■ **Task prompt**
Check each statement against the email on columnar storage below, giving yes if it agrees or no if it doesn't, along with the deciding words quoted exactly from the email. 1. The email is addressed to Tomas Vondra. 2. The number of unique rows named in the email is 2^32. 3. PostgreSQL Hackers is listed on the email's Cc line.

■ **Supplied passage**
== Segment start ==

Re: On columnar storage

From: Michael Nolan <htfoot(at)gmail(dot)com>
To: Tomas Vondra <tomas(dot)vondra(at)2ndquadrant(dot)com>
Cc: PostgreSQL Hackers <pgsql-hackers(at)postgresql(dot)org>
Subject: Re: On columnar storage
Date: 2015-06-14 22:35:01
Message-ID: CAOzAquJGTzR6vSbsiZXBys2OKZdLRDYk3kqp+Dp+Bko8SeyOAA@mail.gmail.com
Views: Raw Message | Whole Thread | Download mbox | Resend email
Thread:
Lists: pgsql-hackers

On Sun, Jun 14, 2015 at 10:30 AM, Tomas Vondra <tomas(dot)vondra(at)2ndquadrant(dot)com
> wrote:

>
>> Are you looking to avoid all hardware-based limits, or would using a 64
>> bit row pointer be possible? That would give you 2^64 or 1.8 E19 unique
>> rows over whatever granularity/uniqueness you use (per table, per
>> database, etc.)
>> --
>> Mike Nolan.

== Segment end ==

■ **Supplied entries**
== Segment start ==

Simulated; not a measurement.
{"formula": "RbHgSbSe3", "space_group": "P2_1/c", "property": "relaxed structure and formation energy", "method": {"name": "r²SCAN+rVV10", "program": "dft"}, "notes": ["A learned potential took the relaxation's first steps, and DFT finished it. No distortion of lower symmetry was looked for, except any that an order of spins or orbitals brings, so the crystal may be unstable against one.", "The values with spin–orbit coupling rest on a further run, with no atom moved. All the others leave it out.", "The hull is built from a list of measured and predicted phases of these elements, in the same method. Most of those were relaxed by a learned potential and then loosely by DFT, which in a few left the potential's cell as it was.", "A label such as Se1 counts that element's sites, in the structure's order.", "Our list of phases has no other structure of this formula, so none was compared.", "The gap in r²SCAN+rVV10 is typically 20 to 30% too narrow, by our tests."], "structure": {"cell": {"a": 7.716, "b": 11.276, "c": 8.885, "beta": 106.77}, "sites": [["Rb", "4e", 0.0083, 0.2364, 0.3786], ["Hg", "4e", 0.411, 0.7488, 0.4779], ["Sb", "4e", 0.4367, 0.0014, 0.2334], ["Se", "4e", 0.2241, 0.5504, 0.4558], ["Se", "4e", 0.2233, 0.5519, 0.9044], ["Se", "4e", 0.3647, 0.2295, 0.2165]], "relaxed_in": "r²SCAN+rVV10", "before_relaxation": {"source": "a measured one from the Crystallography Open Database", "space_group": "P2_1/c", "cell": {"a": 7.758, "b": 11.234, "c": 8.849, "beta": 106.6}, "sites": [["Rb", "4e", 0.016, 0.2376, 0.381], ["Hg", "4e", 0.4082, 0.749, 0.4771], ["Sb", "4e", 0.4393, 0, 0.234], ["Se", "4e", 0.2275, 0.5511, 0.4577], ["Se", "4e", 0.2276, 0.5524, 0.9043], ["Se", "4e", 0.3728, 0.2285, 0.2185]]}}, "values": {"formation_energy_eV_per_atom": -0.631, "energy_above_hull_meV_per_atom": 0, "cohesive_energy_eV_per_atom": 2.71, "band_gap_eV": 1.31, "gap_is_direct": false, "least_direct_gap_eV": 1.65, "density_g_per_cm3": 5.79, "volume_Å3_per_atom": 30.84, "magnetic_order": "none", "formation_energy_with_spin_orbit_eV_per_atom": -0.633, "band_gap_with_spin_orbit_eV": 1.31, "least_direct_gap_with_spin_orbit_eV": 1.61, "dimensions_of_bonding": 3, "is_polar": false, "nearest_neighbours_Å": {"Sb–Se": 2.6, "Hg–Se": 2.64, "Rb–Se": 3.45}, "neighbours": {"Rb": "8 Se at 3.45 to 3.89 Å and 2 Hg at 3.81 and 3.82 Å", "Hg": "4 Se (1 at 2.64, 1 at 2.65 and 2 at 2.78 Å) [HgSe₄ tetrahedron, angles 107 to 117°]", "Sb": "4 Se (3 at 2.60 to 2.63 and 1 at 3.40 Å) [SbSe₃ trigonal pyramid; 2 more Se at 3.54 to 3.56 Å]", "Se1": "1 Sb at 2.60 Å, 1 Hg at 2.64 Å (Sb–Se–Hg 86°) and 3 Rb (1 at 3.56, 1 at 3.66 and 1 at 3.89 Å)", "Se2": "1 Sb at 2.61 Å, 1 Hg at 2.65 Å (Sb–Se–Hg 87°) and 3 Rb (1 at 3.55, 1 at 3.63 and 1 at 3.64 Å)", "Se3": "2 Sb at 2.63 and 3.40 Å, 2 Hg at 2.78 Å and 2 Rb at 3.45 and 3.46 Å"}, "shortest_distances_of_other_pairs_Å": {"Hg–Sb": 3.59}, "lowest_mixture_of_other_formulas": [{"formula": "RbSbSe2", "space_group": "P-1", "share_of_atoms": 0.667, "formation_energy_eV_per_atom": -0.819, "structure_is_from": "the Materials Project"}, {"formula": "HgSe", "space_group": "P3_221", "share_of_atoms": 0.333, "formation_energy_eV_per_atom": -0.254, "structure_is_from": "the Materials Project"}], "energy_above_that_mixture_meV_per_atom": 0}, "measured": ["Measured at an unlisted temperature: a = 7.758 Å, b = 11.234 Å, c = 8.849 Å and β = 106.60° (Acta Chimica Sinica 58, 326, 2000; COD 6000133). The relaxed volume is 0.1% larger. In the measured cell, the relaxed fractional coordinates put every atom within 0.07 Å of its measured place.", "The measured optical gap is about 1.7 eV, at an unstated temperature, by diffuse reflectance, taken here to be of the form with space group P2_1/c (Chen et al., 1999).", "Measured: volume 30.79 Å³/atom (diffraction)."], "notes_on_the_results": {"notes": ["Through its 4 Se, Hg shares edges with 2 Sb, and corners with 2 Hg (Hg–Se–Hg 106°) and 2 Sb. Through its 4 Se, Sb shares edges with 2 Hg, and corners with 2 Hg and 2 Sb (Sb–Se–Sb 143°). That count leaves out Rb.", "The formation energy is relative to bcc Rb, solid Hg, rhombohedral Sb and trigonal Se.", "The HgSe in the mixture lies 24 meV per atom below its usual form, which is in space group F-43m (COD 9000047).", "The relaxed crystal is itself among the listed phases, one from the Materials Project, and the Materials Project or the COD lists a sample in its space group.", "No moments survive from a start with parallel spins.", "The band gap is indirect, from a point near k = (0.08, 0, −0.43) to Γ. The least direct gap lies at Γ. Here k is in the reciprocal axes of the conventional cell."], "on_the_method": {"known_error": "On compounds with a large volume per atom in our tests, it missed measured formation enthalpies by 0.06 eV per atom and volumes by 1.7% on average. Its competing phases and elements may have used any of our builds. Put on one zero, their energies agreed within 0.13 meV per atom in nine of ten, but about one magnetic run in fifty ended in another state."}}, "run_times": {"relaxation_and_ground_state": ["r²SCAN+rVV10 single point, 2 runs (24 atoms): 17 s (12 k-points, spin-polarised) and 21 s (60 k-points) on 16 vCPUs (AMD EPYC).", "r²SCAN+rVV10 single point (24 atoms, 8 k-points): 18 s on 4 vCPUs (AMD EPYC).", "r²SCAN+rVV10 relaxation (24 atoms, 12 k-points, 7 steps): 22 s on 16 vCPUs (AMD EPYC).", "r²SCAN+rVV10 single point with band energies, 3 runs (24 atoms, 12 k-points): from 18 s (bands at 20 k-points) to 34 s (bands at 62 k-points) on 16 vCPUs (AMD EPYC), summing to 71 s.", "r²SCAN+rVV10+SOC single point with band energies (24 atoms, 8 k-points, bands at 14 k-points): 39 s on 16 vCPUs (AMD EPYC).", "Together these used 47 vCPU-minutes."]}}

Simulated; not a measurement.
{"formula": "Y2CuIn3", "space_group": "Cm", "property": "orbital make-up of the electronic states", "method": {"name": "r²SCAN, with Löwdin's projections of the states", "program": "our DFT code", "known_error": "In our tests on 61 crystals, our DFT code and VASP agreed within 0.05 eV on a centre and 1 point on a share nine times in ten, but another choice of orbitals often changes a share by 10 to 60% of itself, and typically moves a centre by 0.1 eV, or by 0.3 for an early metal's d and 0.7 for a metal's p."}, "notes": ["Our DFT code projects the states on free atoms' orbitals, made orthogonal by Löwdin's method, and our own script averages over energy, so counts and shares are approximate.", "A shell's centre is the mean energy of the middle 80% of its filled states, over all its element's atoms, and its marks are the means around their 10% and 90% points. Its count includes its share of the bonds, so a formally empty shell has one too.", "Energies are from the Fermi level, and states are counted down to −12 eV, or −17 for Y 4d, In 5s and In 5p. A shell may have gaps between its marks, so its centre is a mean and needn't be a level. Weight in a distant band can pull a mark far out, and the centre too.", "Densities of states are of both spins, and are converged to about 5%, except beside narrow peaks and in dips. Those at the Fermi level are averaged over about 0.1 eV, so beside a steep edge they take in its tail.", "The rest of the states lies in shells that aren't named, such as most elements' outer s, or in no orbital, as between the atoms. Most metals' empty p shells aren't projected on, so their neighbours' counts and shares take in part of that weight.", "The d shell of Y is wide enough to take in part of the neighbours' states, so its weight in the filled states and at the Fermi level can be too high.", "These states are calculated without spin–orbit coupling, which would split In 5p."], "caution": "The crystal's structure or ground state is in some doubt; see the notes after the results.", "values": {"filled_shells": {"Y 4d": {"electrons_per_atom": 2.1, "centre_eV": -1.97, "lower_mark_eV": -5.9, "upper_mark_eV": -0.2}, "Cu 3d": {"electrons_per_atom": 9.7, "centre_eV": -3.05, "lower_mark_eV": -3.4, "upper_mark_eV": -2.4}, "In 5s": {"electrons_per_atom": 1.1, "centre_eV": -6.07, "lower_mark_eV": -8.2, "upper_mark_eV": -2.4}, "In 5p": {"electrons_per_atom": 2.4, "centre_eV": -2.6, "lower_mark_eV": -6.3, "upper_mark_eV": -0.7}}, "states_at_the_fermi_level_per_eV_per_atom": 0.48, "mean_states_per_eV_per_atom_in_ranges_from_the_fermi_level": {"−1.5 to 0 eV": 0.56, "−0.3 to 0 eV": 0.53, "0 to 0.3 eV": 0.46, "0 to 1.5 eV": 0.46}, "shares_at_the_fermi_level_percent": {"Y 4d": 60, "In 5p": 29, "Cu 3d": 3, "In 5s": 2, "the rest": 6}, "states_at_the_fermi_level_per_eV_per_atom_of_its_element": {"Y 4d": 0.85, "Cu 3d": 0.097, "In 5s": 0.023, "In 5p": 0.27}}, "structure": {"cell": {"a": 10.888, "b": 4.706, "c": 7.361, "beta": 131.69}, "sites": [["Y", "2a", 0, 0, 0], ["Y", "2a", 0.0598, 0, 0.5554], ["Cu", "2a", 0.3512, 0, 0.5378], ["In", "2a", 0.3635, 0, 0.1649], ["In", "2a", 0.6665, 0, 0.9285], ["In", "2a", 0.708, 0, 0.4193]], "relaxed_in": "r²SCAN", "starting_structure": "a calculated one from the Alexandria database"}, "ground_state": {"method": "r²SCAN", "program": "our DFT code", "energy_above_hull_meV_per_atom": 33, "magnetic_order": "ferromagnetic"}, "notes_on_the_results": {"notes": ["Within 1.5 eV of the Fermi level the density of states, per eV and atom and averaged over about 0.1 eV, is highest (0.73) at the lower end of that range. Within 1.5 eV of the Fermi level it is lowest (0.36) at +0.65 eV.", "The remaining notes are on the crystal's structure and ground state.", "Another structure of this formula, one built by analogy with a form of Y₂CuGa₃, in space group P3m1, lies 26 meV per atom below the crystal.", "DFT often gives a metal weak moments that the real one lacks, so this one's may not be real."]}, "run_times": {"this_property": ["Our DFT code, r²SCAN single point with density of states (6 atoms, 9×9×9 k-mesh, 16×16×16 k-mesh for the density of states, spin-polarised): 3.1 min on 16 vCPUs (AMD EPYC)."]}}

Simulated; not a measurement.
{"formula": "Ti2MnIr2AgGa2", "space_group": "P-4m2", "property": "electric field gradients and quadrupole couplings", "method": {"name": "r²SCAN", "program": "our DFT code", "known_error": "In our tests on 74 crystals, none a known magnet or with a U, 83 quadrupole couplings lay typically 10% from the measured ones, but small ones can be far off, and in four salts with nearly degenerate d orbitals Fe's Mössbauer splittings were mostly 1.6 to 3 times too large."}, "notes": ["The gradients are for atoms at rest. Vzz is the tensor's principal value of largest size. A coupling is the size of eQVzz/h, for the isotope's tabulated quadrupole moment Q (Stone, IAEA, INDC(NDS)-0833, 2021). A site's number counts its element's sites in the structure's order. The gradients are calculated with harder PAW data than usual, which can change the gradients at elements other than Ir by about a tenth.", "Spin–orbit coupling is left out, which can move the gradients at and beside Ir. In our tests it moved some heavy elements' by next to nothing, and Bi's in Bi₂Se₃ by over half.", "The gradients are those of the magnetic state, whose order, uneven filling of the orbitals or slight distortion can give a site a gradient or an asymmetry that the structure's symmetry forbids. Where it makes a site's atoms differ, the largest is given. An NQR line leaves out the hyperfine field of that order, which would split it.", "The remaining notes are on the crystal's structure and ground state.", "r²SCAN can give a metal moments that are too large, or that the real one lacks, and can choose the wrong order."], "caution": "Some of these results are doubtful; see the notes after them.", "structure": {"cell": {"a": 4.433, "c": 6.001}, "sites": [["Ti", "2g", 0, 0.5, 0.2439], ["Mn", "1a", 0, 0, 0], ["Ir", "1b", 0.5, 0.5, 0], ["Ir", "1d", 0, 0, 0.5], ["Ag", "1c", 0.5, 0.5, 0.5], ["Ga", "2g", 0, 0.5, 0.755]], "relaxed_in": "r²SCAN", "starting_structure": "a calculated one from the Open Quantum Materials Database"}, "values": {"sites": {"Ti": {"Vzz_1e21_V_per_m2": -0.23, "asymmetry": 0.08, "isotope": "49Ti", "quadrupole_coupling_size_MHz": 1.38, "highest_NQR_line_MHz": 0.295}, "Mn": {"Vzz_1e21_V_per_m2": -0.02}, "Ag": {"Vzz_1e21_V_per_m2": -2.03, "asymmetry": 0.0}, "Ga": {"Vzz_1e21_V_per_m2": 1.72, "asymmetry": 0.41, "isotope": "69Ga", "quadrupole_coupling_size_MHz": 7.1, "highest_NQR_line_MHz": 3.65}}}, "ground_state": {"method": "r²SCAN", "program": "our DFT code", "energy_above_hull_meV_per_atom": 130, "magnetic_order": "antiferromagnetic"}, "notes_on_the_results": {"notes": ["By Löwdin's projections, Ir1's d orbitals hold 8.07 electrons, and dxy + dx²−y² − (dxz + dyz)/2 − dz² is −0.03, with z along the axis of Vzz; Ir2's d orbitals hold 8.09 electrons, and dxy + dx²−y² − (dxz + dyz)/2 − dz² is +0.10, with z along the axis of Vzz. These counts move charge from anions to cations, so they compare only between sites with like neighbours, and to about 0.03 electron. A positive imbalance makes Vzz more positive, but uneven p orbitals, which aren't counted, often outweigh it.", "The gradient at Ir1 and Ir2 is less sure than the known error says. In our repeats of gradients over 0.3 × 10²¹ V/m² that passed our other checks, our DFT code's and VASP's sizes differed by over a quarter at 17 of 48 sites of Ni and 12 of 44 of Ir, against 4% of all others.", "At Ti, Mn, Ag and Ga, a coarser mesh of k-points may change the gradient by up to a quarter, or by 0.04 × 10²¹ V/m² where it is small.", "At Mn the asymmetry comes out as 0.00, and 55Mn's coupling and highest NQR line as 0.127 and 0.038 MHz. Only Vzz is given as a value, and it shows only that the gradient is near zero, since in a metal so small a one may be mostly the k-mesh's noise."]}, "run_times": {"this_property": ["Our DFT code, r²SCAN single point with electric field gradients, 2 runs (16 atoms, spin-polarised, 800 eV cutoff): 1.7 min (800 k-points) and 2.0 min (392 k-points) on 16 vCPUs.", "Our DFT code, r²SCAN single point (16 atoms, 392 k-points, spin-polarised): 24 s on 16 vCPUs (AMD EPYC).", "Together these used 66 vCPU-minutes."]}}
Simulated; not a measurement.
{"formula": "MgAu7Al2", "space_group": "I4/mmm", "property": "relaxed structure and formation energy", "method": {"name": "r²SCAN", "program": "dft", "known_error": "On alloys and other crystals with few anions or none in our tests, it missed measured formation enthalpies by 0.05 eV per atom and volumes by 1.5% on average. Its competing phases and elements may have used any of our builds. Put on one zero, their energies agreed within 0.13 meV per atom in nine of ten, but about one magnetic run in fifty ended in another state."}, "notes": ["A learned potential took the relaxation's first steps, and DFT finished it. No distortion of lower symmetry was looked for, except any that an order of spins or orbitals brings, so the crystal may be unstable against one.", "The values with spin–orbit coupling rest on a further run, with no atom moved. All the others leave it out.", "The hull is built from a list of measured and predicted phases of these elements, in the same method. Most of those were relaxed by a learned potential and then loosely by DFT, which in a few left the potential's cell as it was.", "In our tests the cohesive energies of 22 transition metals missed by 0.4 eV per atom on average, and a compound carries its elements' errors in proportion.", "The states at the Fermi level are averaged over about 0.1 eV.", "A label such as Au1 counts that element's sites, in the structure's order.", "The formation energy is relative to hcp Mg, fcc Au and fcc Al.", "Our list of phases has no other structure of this formula, so none was compared."], "values": {"formation_energy_eV_per_atom": -0.35, "energy_above_hull_meV_per_atom": 8, "cohesive_energy_eV_per_atom": 3.64, "band_gap_eV": 0.0, "states_at_fermi_level_per_eV_per_atom": 0.28, "unenhanced_sommerfeld_coefficient_mJ_per_K2_per_mol_of_atoms": 0.66, "density_g_per_cm3": 13.48, "volume_Å3_per_atom": 17.95, "magnetic_order": "none", "formation_energy_with_spin_orbit_eV_per_atom": -0.36, "band_gap_with_spin_orbit_eV": 0.0, "states_at_fermi_level_with_spin_orbit_per_eV_per_atom": 0.29, "dimensions_of_bonding": 3, "is_polar": false, "nearest_neighbours_Å": {"Au–Al": 2.59, "Au–Au": 2.88, "Mg–Au": 2.88}, "neighbours": {"Mg": "12 Au (8 at 2.88 and 4 at 3.04 Å) [cuboctahedron]", "Au1": "8 Au at 2.88 Å and 4 Mg at 3.04 Å", "Au2": "4 Al at 2.62 Å and 6 Au (2 at 2.94 and 4 at 3.04 Å)", "Au3": "2 Al at 2.59 Å (112° apart), 2 Mg at 2.88 Å and 7 Au (2 at 2.88, 1 at 2.94 and 4 at 3.04 Å)", "Al": "8 Au (4 at 2.59 and 4 at 2.62 Å) [cube]"}, "lowest_mixture_of_other_formulas": [{"formula": "Au7Al4", "space_group": "P2_1/m", "share_of_atoms": 0.5, "formation_energy_eV_per_atom": -0.349, "structure_is_from": "our own calculations"}, {"formula": "Mg3Au10", "space_group": "P6_3/m", "share_of_atoms": 0.433, "formation_energy_eV_per_atom": -0.382, "structure_is_by_analogy": true}, {"formula": "Au8Al3", "space_group": "R-3c", "share_of_atoms": 0.067, "formation_energy_eV_per_atom": -0.274, "structure_is_from": "the Materials Project"}], "energy_above_that_mixture_meV_per_atom": 8}, "structure": {"cell": {"a": 4.297, "c": 19.446}, "sites": [["Mg", "2a", 0, 0, 0], ["Au", "2b", 0, 0, 0.5], ["Au", "4d", 0, 0.5, 0.25], ["Au", "8g", 0, 0.5, 0.0989], ["Al", "4e", 0, 0, 0.3268]], "relaxed_in": "r²SCAN", "before_relaxation": {"source": "a calculated one from the Alexandria database", "space_group": "I4/mmm", "cell": {"a": 4.311, "c": 19.896}, "sites": [["Mg", "2a", 0, 0, 0], ["Au", "2b", 0, 0, 0.5], ["Au", "4d", 0, 0.5, 0.25], ["Au", "8g", 0, 0.5, 0.0991], ["Al", "4e", 0, 0, 0.3264]]}}, "notes_on_the_results": {"notes": ["The relaxed crystal is itself among the listed phases, one from Alexandria.", "No lower state came from starting with parallel spins."]}, "run_times": {"relaxation_and_ground_state": ["The learned potential PET-MAD, first guess at the structure, which DFT may not use (10 atoms): 13 s on 4 vCPUs (Intel Xeon).", "r²SCAN single point, 5 runs (10 atoms): from 10 s (243 k-points, light settings) to 21 s (512 k-points) on 4 vCPUs (AMD EPYC), summing to 73 s.", "r²SCAN relaxation (10 atoms, 243 k-points, 6 steps): 8 s on 16 vCPUs (AMD EPYC).", "r²SCAN single point with band energies (10 atoms, 243 k-points, bands at 127 k-points): 11 s on 16 vCPUs (AMD EPYC).", "r²SCAN single point with density of states (10 atoms, 147 k-points, 1,176-point k-mesh for the density of states): 18 s on 4 vCPUs (AMD EPYC).", "r²SCAN+SOC single point with density of states (10 atoms, 147 k-points, 1,176-point k-mesh for the density of states): 21 s on 16 vCPUs (AMD EPYC).", "Together these used 18 vCPU-minutes."]}}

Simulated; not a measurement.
{"formula": "LaScZrIr2", "space_group": "I-4m2", "property": "optical response and colour of a metal", "method": {"name": "r²SCAN", "program": "dft", "known_error": "In our tests on 21 metals, its reflectance near 633 nm missed the measured one by 4 percentage points in the median, but by 19 to 28 in copper, TiN and AuAl₂, and in an earlier test by 38 in VN."}, "notes": ["The spectrum is that of independent particles, without local fields or spin–orbit coupling. The free electrons' damping isn't calculated, but taken as 0.1 eV. The transitions between bands are smeared by 0.1 eV, and their lifetimes, which would smooth peaks and dips, are left out.", "A reflectance is a flat surface's at normal incidence, and the colour is that of its mirror reflection in daylight. They and ε are means over polarisations. The film is free-standing and has that mean ε, and the sunlight is AM1.5G. The sphere is far smaller than the wavelength, and a value for a range is a mean over photon energy.", "r²SCAN misplaces the f levels of La, so the transitions from or to them are unreliable.", "The lowest plasmon is taken as the first energy at which ε₁ rises through zero with an ε₂ under 2, or under 5 if that zero is sharp. The strongest peak of energy loss can lie far higher. Over 8 eV ε₁ often grazes zero, so the plasmon can be many eV wide, and another zero could have counted. Its energy hasn't been tested against measurement."], "values": {"unscreened_plasma_energy_of_free_electrons_eV": 2.65, "least_unscreened_plasma_energy_over_polarisations_eV": 2.46, "polarisation_of_plasmon_and_onset": "across c", "lowest_plasmon_eV": 12.04, "interband_onset_eV": null, "reflectance_percent": {"450 nm": 47, "550 nm": 49, "633 nm": 48, "650 nm": 49}, "permittivity_at_633_nm": {"ε1": 3.1, "ε2": 20}, "interband_ε2": {"0.5 eV": 78, "0.75 eV": 37, "1 eV": 26, "1.25 eV": 23, "1.5 eV": 28, "2 eV": 20, "3 eV": 16, "5 eV": 12}, "colour_CIELAB": {"L*": 75, "a*": 0, "b*": 2, "C*": 2}, "sunlight_absorbed_by_an_opaque_piece_percent": 45, "daylight_through_a_10_nm_film_percent": 26, "width_of_hyperbolic_range_eV": 0.0, "absorption_of_a_small_sphere_in_water_um2_per_um3": {"400 to 700 nm": 14, "700 to 1350 nm": 5.8}, "mean_interband_ε2_from_800_to_2500_nm": 33}, "structure": {"cell": {"a": 4.419, "c": 11.492}, "sites": [["La", "2a", 0, 0, 0], ["Sc", "2c", 0, 0.5, 0.25], ["Zr", "2d", 0, 0.5, 0.75], ["Ir", "4e", 0, 0, 0.3858]], "relaxed_in": "r²SCAN", "starting_structure": "a calculated one from the Alexandria database"}, "ground_state": {"method": "r²SCAN", "program": "dft", "energy_above_hull_meV_per_atom": 49, "magnetic_order": "none"}, "notes_on_the_results": {"notes": ["The free electrons' plasma energy is 2.65 eV (2.7 across c and 2.5 along c). The plasmon is given for light polarised across c, where the crystal conducts best. That polarisation's ε₁ first rises through zero at 1.85 eV, but with an ε₂ of 13 that is too damped to count as a plasmon. The lowest zero that is sharp, or has little loss, is the plasmon at 12.04 eV.", "Up to 8 eV, the mean ε₂ of the transitions between bands has a local peak of 16 at 3.0 eV. For light polarised across c, the ε₂ of the transitions between bands is already over 1 at 0.3 eV, the lowest energy that is looked at, so no onset is given. A clear window, in which it stays under 1 just above the plasmon, is looked for only where the plasmon lies under 5 eV.", "At 633 nm, by axis, ε is 2.1 + 12i across c and 5.1 + 35i along c. Depending on the polarisation, it reflects 43% across c and 60% along c, a contrast of 18 points by the unrounded values.", "The absorption of a small sphere of it in water has no strong, clear peak between 0.5 and 5 eV, but rises to 47 μm² per μm³ by 5 eV. The sphere's plasmon needs ε₁ near −3.5 and a small ε₂.", "From 2.04 eV to 3.22 eV, ε₁ is negative for one polarisation and positive for another, and that is the widest of several such stretches. But to count as hyperbolic it has to be larger in size than ε₂ in both, and no such range is 0.05 eV wide. Within that stretch it comes nearest at 2.49 eV, where ε is 6.4 + 11i across c and −9.6 + 16i along c."]}, "run_times": {"this_property": ["r²SCAN single point with independent-particle optics (5 atoms, 512 k-points, 100 bands, k·p interpolation between the k-points): 64 s on 4 vCPUs (AMD EPYC)."]}}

== Segment end ==

■ **Output of the task**
1. Yes: "To: Tomas Vondra"
2. No: "That would give you 2^64 or 1.8 E19 unique"
3. Yes: "Cc: PostgreSQL Hackers"